It was hard to not be struck by the oddness of the story of the man killed in bed by a cow that fell through the roof of his house. What?! Yes, it seems this gentleman lived on the side of a steep hill and a cow escaped from a nearby farm. It then wandered from the hillside onto the roof of the house and tumbled through the bedroom ceiling onto the sleeping man. His wife sleeping next to him was unharmed, as was the cow, but the poor man sadly did not make it.
There are very few things that bankers deal with on a day to day basis that are as random as this story. Today we try, by introducing the topic of risk. Certainly, as with the cow example, some risks are obvious and some not. What then can a banker do to avoid the cow-on-the-roof situation and the inevitable spilt milk that follows (you know we had to go there).

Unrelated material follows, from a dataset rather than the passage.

| compound | space group | theory | V/N [A^3/atom] |
|---|---|---|---|
| Ni₃Si₄ | C2/m, monoclinic | PBEsol | 12.4 |
| MgAl₂GeO₆ | P3̄m1, trigonal | r2SCAN+D3(BJ) | 10.4 |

A recent report from the OCC's National Risk Committee provides some good insight on their view of the primary sources of risk and therefore where community bankers should focus their efforts. The OCC's summary finds performance of institutions improved across the board in 2012 and profitability has increased to its highest level since 2006. That is good because it adds a foundation of earnings to support capital and performance. Further, asset quality also has improved at institutions both large and small, as problem assets have declined from peaks of early 2010. There are still significant headwinds for banks though.
Key areas of risk highlighted in the report focus on strategic matters, challenges to revenue growth, operational risks centering around cyber threats and expanding reliance on technology.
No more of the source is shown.